Task details
Transcribe exactly every line from the one containing "Si 8.842 -18.375 11.569" down to the final line of the listing below, including both, and leave out the rest.
....
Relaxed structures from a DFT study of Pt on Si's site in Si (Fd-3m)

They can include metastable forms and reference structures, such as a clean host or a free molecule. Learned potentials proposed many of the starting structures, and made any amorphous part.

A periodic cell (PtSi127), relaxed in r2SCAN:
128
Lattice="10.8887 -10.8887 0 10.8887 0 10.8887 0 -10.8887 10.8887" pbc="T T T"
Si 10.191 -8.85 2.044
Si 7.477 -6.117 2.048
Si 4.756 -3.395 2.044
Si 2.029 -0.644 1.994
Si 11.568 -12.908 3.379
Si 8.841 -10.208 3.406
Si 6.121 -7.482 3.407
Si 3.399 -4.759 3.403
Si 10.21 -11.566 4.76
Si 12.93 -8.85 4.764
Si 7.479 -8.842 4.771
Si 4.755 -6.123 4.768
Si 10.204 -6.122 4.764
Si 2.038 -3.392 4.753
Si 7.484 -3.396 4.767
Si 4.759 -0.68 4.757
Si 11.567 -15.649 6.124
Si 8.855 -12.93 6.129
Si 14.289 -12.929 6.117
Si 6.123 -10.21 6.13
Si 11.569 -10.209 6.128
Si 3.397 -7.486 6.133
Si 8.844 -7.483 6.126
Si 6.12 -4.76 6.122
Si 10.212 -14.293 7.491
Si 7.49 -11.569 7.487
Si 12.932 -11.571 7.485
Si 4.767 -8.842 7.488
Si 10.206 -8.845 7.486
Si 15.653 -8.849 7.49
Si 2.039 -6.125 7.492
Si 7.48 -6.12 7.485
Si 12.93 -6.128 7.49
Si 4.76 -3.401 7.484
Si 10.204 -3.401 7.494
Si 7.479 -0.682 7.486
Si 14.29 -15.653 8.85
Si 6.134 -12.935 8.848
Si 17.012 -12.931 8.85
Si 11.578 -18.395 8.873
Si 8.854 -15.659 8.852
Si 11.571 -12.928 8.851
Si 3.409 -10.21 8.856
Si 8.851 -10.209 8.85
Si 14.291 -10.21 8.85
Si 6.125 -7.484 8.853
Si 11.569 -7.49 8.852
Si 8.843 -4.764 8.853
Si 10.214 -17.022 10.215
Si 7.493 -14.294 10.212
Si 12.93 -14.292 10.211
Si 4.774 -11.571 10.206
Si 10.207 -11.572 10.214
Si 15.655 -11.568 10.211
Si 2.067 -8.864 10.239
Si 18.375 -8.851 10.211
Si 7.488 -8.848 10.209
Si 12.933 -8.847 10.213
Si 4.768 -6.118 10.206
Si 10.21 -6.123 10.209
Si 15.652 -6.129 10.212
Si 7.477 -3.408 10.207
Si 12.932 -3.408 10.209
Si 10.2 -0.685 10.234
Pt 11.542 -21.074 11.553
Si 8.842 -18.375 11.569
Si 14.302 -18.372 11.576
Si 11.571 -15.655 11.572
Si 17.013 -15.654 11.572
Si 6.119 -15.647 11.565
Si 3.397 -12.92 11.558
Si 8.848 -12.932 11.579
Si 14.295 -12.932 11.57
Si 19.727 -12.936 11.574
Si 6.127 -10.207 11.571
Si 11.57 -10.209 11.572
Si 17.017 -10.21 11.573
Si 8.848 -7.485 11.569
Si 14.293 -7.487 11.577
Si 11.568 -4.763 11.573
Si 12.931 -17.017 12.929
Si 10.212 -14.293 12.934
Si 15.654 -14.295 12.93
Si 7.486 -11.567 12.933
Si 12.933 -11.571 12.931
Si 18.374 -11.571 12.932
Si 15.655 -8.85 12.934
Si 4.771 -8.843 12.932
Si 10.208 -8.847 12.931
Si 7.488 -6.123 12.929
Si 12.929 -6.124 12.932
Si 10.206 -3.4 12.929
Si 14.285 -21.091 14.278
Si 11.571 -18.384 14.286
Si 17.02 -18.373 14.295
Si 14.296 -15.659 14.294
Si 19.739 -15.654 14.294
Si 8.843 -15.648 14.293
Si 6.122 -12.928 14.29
....
Result below
Si 8.842 -18.375 11.569
Si 14.302 -18.372 11.576
Si 11.571 -15.655 11.572
Si 17.013 -15.654 11.572
Si 6.119 -15.647 11.565
Si 3.397 -12.92 11.558
Si 8.848 -12.932 11.579
Si 14.295 -12.932 11.57
Si 19.727 -12.936 11.574
Si 6.127 -10.207 11.571
Si 11.57 -10.209 11.572
Si 17.017 -10.21 11.573
Si 8.848 -7.485 11.569
Si 14.293 -7.487 11.577
Si 11.568 -4.763 11.573
Si 12.931 -17.017 12.929
Si 10.212 -14.293 12.934
Si 15.654 -14.295 12.93
Si 7.486 -11.567 12.933
Si 12.933 -11.571 12.931
Si 18.374 -11.571 12.932
Si 15.655 -8.85 12.934
Si 4.771 -8.843 12.932
Si 10.208 -8.847 12.931
Si 7.488 -6.123 12.929
Si 12.929 -6.124 12.932
Si 10.206 -3.4 12.929
Si 14.285 -21.091 14.278
Si 11.571 -18.384 14.286
Si 17.02 -18.373 14.295
Si 14.296 -15.659 14.294
Si 19.739 -15.654 14.294
Si 8.843 -15.648 14.293
Si 6.122 -12.928 14.29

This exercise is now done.